Generally, the U.S. government has exclusive sovereignty of airspace of the U.S. and it may reasonably regulate air traffic therein regardless of whether it is interstate or intrastate traffic.  But, that sovereignty of the air however does not authorize the federal government, under the guise of police powers, to interfere with the lower airspace over a private owner’s property, the use of which is intrastate and which is necessary and beneficial to the reasonable enjoyment of his/her land[i].

Pursuant to 49 USCS § 40102 (27), intrastate air transportation means “the transportation by a common carrier of passengers or property for compensation, entirely in the same State, by turbojet-powered aircraft capable of carrying at least 30 passengers.”  And interstate transportation includes carriage between two or more points within a state when it is part of a longer journey commencing from or destined to another state.  However, it is obvious that air carriers transporting intrastate traffic between points in a single state also carry interstate traffic[ii].  Generally, activities may be intrastate in character when separately considered, if they have such a close and substantial relation to interstate commerce.
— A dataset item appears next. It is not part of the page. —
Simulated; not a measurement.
{"formula": "Sm2Co(SO4)2(TeO3)2", "space_group": "P-1", "property": "band gap", "method": {"name": "HSE06, without phonons or spin–orbit coupling, but for the values that name the coupling", "program": "our DFT code", "known_error": "In our tests on 44 magnetic insulators of 3d metals, HSE06 missed the measured gap, mostly an edge of absorption, by 0.7 eV on average, and was usually too wide."}, "notes": ["The least direct gap is taken within one spin.", "HSE06's band edges were sought on its k-mesh, at points where the ground state's bands lie at or near their edges, and where its own levels pointed to a narrower gap. So a place that symmetry doesn't fix is usually taken from those bands, and is only rough.", "Real 4f levels can lie within the gap, and absorb light below it.", "Excitations within a partly filled d shell can absorb light far below this gap.", "That is with the moments along c, and is only an estimate, since a magnet's band edges may be other states in the two methods.", "Coordinates of k are in the reciprocal axes of the conventional cell.", "The remaining notes are on the crystal's structure and ground state.", "Sm is calculated as trivalent, with its 4f electrons held in the core, so their moment and levels are left out. Its PAW file is pslibrary's, regenerated with an added f projector that was set by agreement with VASP.", "Sm's empty 4f level may really lie below the conduction band, and narrow the gap.", "VASP's runs for spin–orbit coupling didn't start from the ground state's filling of the orbitals, and with a U they may have ended in others.", "The ground state's values with spin–orbit coupling are our DFT code's without it, plus the changes that VASP finds in r²SCAN+U, since our DFT code can't add it with our PAW files that hold 4f electrons in the core.", "r²SCAN+U can choose the wrong magnetic order, or give one to a crystal that really has none."], "caution": "The crystal's structure or ground state is in some doubt; see the notes after the results.", "structure": {"cell": {"a": 5.333, "b": 7.908, "c": 8.184, "alpha": 64.69, "beta": 72.67, "gamma": 86.44}, "sites": [["Sm", "2i", 0.0861, 0.2503, 0.5179], ["Co", "1a", 0, 0, 0], ["Te", "2i", 0.4808, 0.7313, 0.1572], ["S", "2i", 0.2239, 0.7528, 0.7519], ["O", "2i", 0.0791, 0.5945, 0.7616], ["O", "2i", 0.1234, 0.778, 0.9273], ["O", "2i", 0.1789, 0.9213, 0.5875], ["O", "2i", 0.2524, 0.9234, 0.1646], ["O", "2i", 0.2535, 0.5655, 0.3926], ["O", "2i", 0.2798, 0.1913, 0.7556], ["O", "2i", 0.4928, 0.2752, 0.2827]], "relaxed_in": "r²SCAN+U (U = 2.3 eV on Co)", "starting_structure": "a calculated one from the Materials Project"}, "values": {"band_gap_eV": 4.69, "gap_type": "indirect", "valence_top_at": "zone-boundary point k = (0.5, 0, 0.5)", "conduction_bottom_at": "Γ", "least_direct_gap_eV": 4.76, "least_direct_gap_at": "near k = (0.11, 0.11, 0.26)", "band_gap_with_spin_orbit_eV": 4.68, "sizes_of_the_largest_moments_within_atomic_spheres_μB": {"Co": 2.63}}, "ground_state": {"method": "r²SCAN+U", "program": "our DFT code", "energy_above_hull_meV_per_atom": 0, "band_gap_eV": 3.64, "band_gap_with_spin_orbit_eV": 3.62, "magnetic_order_without_4f_moments": "ferromagnetic", "kind_of_order_is_decided_in_this_method": false}, "notes_on_the_results": {"notes": ["Both edges belong to the minority spin.", "The gap with spin–orbit coupling is HSE06's, less the 0.01 eV that the coupling takes from the gap in VASP's r²SCAN+U on this structure.", "The remaining notes are on the crystal's structure and ground state.", "The magnetic order is undecided, since the lowest states are too close to rank with confidence.", "The gap depends on the order: in r²SCAN+U and on the same k-points, another state, with opposed spins and no net moment, has a gap that is 0.08 eV wider."]}, "run_times": {"this_property": ["Our DFT code, HSE06 single point with band energies (21 atoms, 24 k-points, bands at 6 k-points, spin-polarised): 10 min on 16 vCPUs (AMD EPYC)."]}}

Accordingly, the power of Congress over interstate transportation also extends to those intrastate activities which so affect the interstate transportation.  The fact that intrastate transactions is so interwoven with the interstate transportation, and that the effective control of interstate commerce by Congress incidentally controls intrastate commerce do not control the power of Congress to regulate interstate commerce[iii].

Likewise, the full control by Congress of the subjects committed to its regulation is not to be denied or opposed by the combination of interstate and intrastate operations. Wherever interstate and intrastate transactions are so related that the government of the one involves the control of the other, it is Congress, and not the state that is entitled to prescribe the final and dominant rule[iv].

In California v. Civil Aeronautics Board, 581 F.2d 954 (D.C. Cir. 1978), the court observed that “Congress possesses the power to regulate and protect interstate commerce even though intrastate transactions may be controlled thereby.  In removing the injurious discriminations against interstate traffic arising from the relation of intrastate to interstate rates, Congress is not bound to reduce the latter below what it may deem to be a proper standard.”

[i] Strother v. Pacific Gas & Electric Co., 94 Cal. App. 2d 525 (Cal. App. 1949).

[ii] California v. Civil Aeronautics Board, 581 F.2d 954 (D.C. Cir. 1978).

[iii] Pioneer Airways, Inc. v. Kearney, 199 Neb. 12 (Neb. 1977).

[iv] Application of Frontier Airlines, 175 Neb. 501 (Neb. 1963).